So the random k value was picked, the signer ran k laps around the track and ended at some point R. That is yet another point on the curve - do not confuse it with the Generator point or your public key. From point R, the r value was derived. What about s and v?
The s value serves as cryptographic proof that the signature is uniquely linked to both the specific message and the signer's private key. It is calculated using the following formula:
$$s = k^{−1} (messageHash + r⋅privateKey) \pmod n$$
Imagine the value s as a personalized stamp or signature that the runner leaves at the finish line. It combines the runner's identity (private key), the message hash being signed, and the number of laps run (k). Later, it will play a crucial role for the Verifier to determine whether a signature is valid without knowing the signer's private key or public key.
Finally, speaking of value v, remember how the secp256k1 curve is symmetrical along the y-axis. That means when the signer arrives at the point R(x₁, y₁), there is a symmetrical point R(x₁’, y₁’) on the other side of the y-axis. If the value v is 27 (or 0 in some implementations), the point R is in the lower part of the curve. If the value v is 28 (or 1 in some implementations), the point R is in the upper part of the curve.
Recovering the public key from the signature
Once we have a signature, our smart contract should use the ecrecover precompile (address(0×01)
on Ethereum) to recover the public key from that signature and then perform certain actions. Throughout the rest of the article we will focus on designing smart contracts to handle verification of signatures correctly. Numerous use cases and advanced Solidity patterns are possible with ECDSA signatures - from gasless transactions to NFT “lazy minting”.

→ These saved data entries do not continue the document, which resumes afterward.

Calculated properties

Q: What does DFT (r2SCAN) give for Cr3GaN [P21/m]?
A: The mean atoms-in-molecules (AIM) basin volume for Cr is 11.4 Å3, the mean atoms-in-molecules (AIM) basin volume for Ga is 17.2 Å3 and the mean atoms-in-molecules (AIM) basin volume for N is 10.0 Å3.

Task: estimate the r²SCAN+rVV10 result for C16H28Cu4I4N4O2S2 [P-1].
Answer: ∂E_g/∂p 33.1 meV/GPa, calculated ∂E_g/∂(ln V) -0.45 eV, calculated V(∂E_g^dir/∂V) -0.63 eV and hydrostatic bulk modulus 13.5 GPa

Task: estimate the DFT (r2SCAN) result for monoclinic CaAc2HfO6 [P21/c].
Answer: mean atoms-in-molecules (AIM) basin volume for Ca 11.1 Å3, mean atoms-in-molecules (AIM) basin volume for Ac 21.6 Å3, mean atoms-in-molecules (AIM) basin volume for Hf 9.8 Å3 and mean atoms-in-molecules (AIM) basin volume for O 14.6 Å3

Q: What does r²SCAN+U give for NiSc2B4O10 [P21/c]?
A: The electron effective mass m* is 9.70 mₑ.

Q: What does DFT (r2SCAN) give for tetragonal TiAu2 [I4/mmm]?
A: The shortest Ti–Au distance is 2.81 Å.

Task: estimate the DFT (r2SCAN) result for Heusler Pd2TiSn [Fm-3m].
Answer: volume 16.5 Å^3/atom

Task: estimate the hybrid DFT (HSE06) result for ZnMn5S8 [F-43m].
Answer: calculated band gap in one spin channel 2.01 eV

Task: estimate the DFT (r2SCAN) result for orthorhombic AmClF2 [Cmcm].
Answer: magnetisation μ_0M 1.00 T

Task: estimate the r²SCAN+U result for monoclinic Sr2UF8 [C2/m].
Answer: mean atoms-in-molecules (AIM) basin volume for Sr 15.8 Å3, mean atoms-in-molecules (AIM) basin volume for U 15.8 Å3 and mean atoms-in-molecules (AIM) basin volume for F 13.1 Å3

Task: estimate the DFT (r2SCAN) result for tetragonal CrNi2Zn [P4/mmm].
Answer: mean Bader effective charge Q_B of Cr 0.66 e, mean Bader effective charge Q_B of Ni -0.42 e and mean Bader effective charge Q_B of Zn 0.19 e

Task: estimate the DFT (r2SCAN) result for tetragonal Ba2Pd3CuSn4 [P-4m2].
Answer: calculated band-gap energy 0.00 eV

Task: estimate the DFT (r2SCAN) result for PtRhO4 [P2/m].
Answer: per-atom electron population of the occupied Pt(5d) states 7.5, Pt 5d-band center vs. E_F (occupied states) -4.73 eV, per-atom electron population of the occupied Rh(4d) states 7.0, Rh 4d-band center vs. E_F (occupied states) -3.50 eV, per-atom electron population of the occupied O(2p) states 4.8 and O 2p-band center vs. E_F (occupied states) -4.72 eV

Q: What does DFT (r2SCAN) give for tetragonal Mg2Au2Sb [P4/mbm]?
A: The electronic DOS at the Fermi energy is 0.32 per eV per atom.

Q: What does DFT (r2SCAN) give for hexagonal Ti3Ni2Zn3 [P-62m]?
A: The Ti 3d partial density of states at the Fermi level per eV per Ti atom is 1.17, the Ni 3d partial density of states at the Fermi level per eV per Ni atom is 0.32 and the Zn 3d partial density of states at the Fermi level per eV per Zn atom is 0.016.

Task: estimate the r²SCAN+rVV10 shifted to the HSE06 gap result for Sr5Si2P6 [Pbam].
Answer: n_a(589 nm) 3.17, n_b(589 nm) 3.18 and index of refraction for c-polarized light (589 nm) 3.22

Q: What does r²SCAN shifted to the HSE06 gap + spin-orbit coupling give for rhombohedral Ca2BiSbO6 [R-3]?
A: The E_onset (direct absorption, α = 1/μm) is 3.90 eV, the calculated energy difference ΔE (absorption onset minus band gap) is 0.47 eV, the E_onset (direct absorption, α = 10/μm) is 3.90 eV, the direct optical absorption coefficient α at λ = 589 nm is 0.00 per μm and the photovoltaic efficiency limit of a 0.5 μm film from direct optical transitions is 0.1 %.

Task: estimate the DFT (r2SCAN) result for LaCu2AlGe [P4/nmm].
Answer: incompressibility 99 GPa

Q: What does r²SCAN+rVV10 give for monoclinic C12H8O2S [P21]?
A: The m_e* at 3° from the (100) plane normal is 7.4 mₑ, the electron mass parallel to the b-axis is 14 mₑ and the electron m* at 3° relative to the c axis is 36 mₑ.

Task: estimate the DFT (r2SCAN) result for tetragonal SmFe2Ge2 [I4/mmm].
Answer: real dielectric function ε_1(633 nm) -0.33 and ε″(633 nm) 15

Q: What does DFT (r2SCAN) give for ScNi2Al3 [P6/mmm]?
A: The mean atoms-in-molecules (AIM) basin volume for Sc is 11.7 Å3, the mean atoms-in-molecules (AIM) basin volume for Ni is 24.2 Å3 and the mean atoms-in-molecules (AIM) basin volume for Al is 9.5 Å3.

Task: estimate the DFT (r2SCAN) result for PdCuIn4 [I422].
Answer: plasma energy 7.41 eV, rms band velocity at the Fermi level 10.3 ×10⁵ m/s, ρ_0λ product 9.88 ×10⁻¹⁶ Ω m², ω_p,min 7.13 eV, max. plasma freq. 7.55 eV and product of bulk resistivity and mean free path (ρ_0λ) along the optimal axis 9.77 ×10⁻¹⁶ Ω m²

Task: estimate the DFT (r2SCAN) result for Zr6TiNb [I4/mmm].
Answer: G-modulus 21.5 GPa, Young's modulus 59.6 GPa, Poisson's ratio ν 0.39, mass density 6.51 g/cc, hydrostatic bulk modulus 87.7 GPa and A^U 0.87

Task: estimate the DFT (r2SCAN) result for hexagonal SrMg6Au4 [P-6m2].
Answer: E_f -0.58 eV per atom

Task: estimate the DFT (r2SCAN) result for M-diniobium pentoxide [I4/mmm].
Answer: hole effective mass along the c axis 4.4 mₑ

Task: estimate the DFT (r2SCAN) result for tetragonal Ba2Zn3GaGe4 [P-4m2].
Answer: mean Bader effective charge Q_B of Ba 1.25 e, mean Bader effective charge Q_B of Zn 0.09 e, mean Bader effective charge Q_B of Ga 0.11 e and mean Bader effective charge Q_B of Ge -0.71 e

Task: estimate the r²SCAN shifted to the HSE06 gap result for trigonal scandium oxysulphide (Sc2O2S) [P-3m1].
Answer: refractive index in the long-wavelength limit 2.36, electronic contribution to the dielectric constant 5.57, refractive index n (λ = 589 nm) 2.46, Δn (long-wavelength limit) 0.021, birefringence (λ = 589 nm) 0.019 and Abbe number V_d 19

Task: estimate the hybrid DFT (HSE06) result for orthorhombic BiScO4 [Cmmm].
Answer: calculated band-gap energy 1.75 eV

Task: estimate the r²SCAN+rVV10 result for monoclinic Na3Tb2SbTe6 [C2/m].
Answer: electron effective mass m* 1.00 mₑ

Task: estimate the r²SCAN+U result for NiMnIn2O6 [P21/c].
Answer: mean atomic spin moment of nickel including its induced spin density 2 μ_B and mean atomic spin moment of manganese including its induced spin density 3 μ_B

Q: What does DFT (r2SCAN) give for Sc3Co2RuSn3 [P-62m]?
A: The DOS at E_F with SOC is 0.56 per eV per atom.

Task: estimate the DFT (r2SCAN) result for monoclinic K5CmMo4O16 [P2/m].
Answer: hole effective mass along a direction 2° from [101] 16 mₑ and m_h* along b 20 mₑ

Q: What does DFT (r2SCAN) give for CuPtSbSe3 [P212121]?
A: The per-atom electron population of the occupied Sb(5p) states is 2.6, the per-atom electron population of the occupied Se(4p) states is 4.5 and the mean energy of the filled selenium 4p states measured from the valence band edge is -3.64 eV.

The naive implementation would look something like this. Do not use this code in production, because a lot of stuff could go wrong.
function verifySignature(bytes32 hash, uint8 v, bytes32 r, bytes32 s)
external
view
returns (bool, address)
{
address recoveredAddress = ecrecover(hash, v, r, s);
return (recoveredAddress != address(0), recoveredAddress);
}
We will now analyze what the ecrecover precompile does on a conceptual level. It uses the r, s, and v values to recover the signer’s public key without knowing the signer's private key or public key in advance. Then, it calculates the signer’s Ethereum address by computing the keccak256 hash of the recovered public key and obtaining the last 20 bytes of that hash. Finally, it returns either that Ethereum address or address(0)
.
From the r value, it reconstructs possible points R.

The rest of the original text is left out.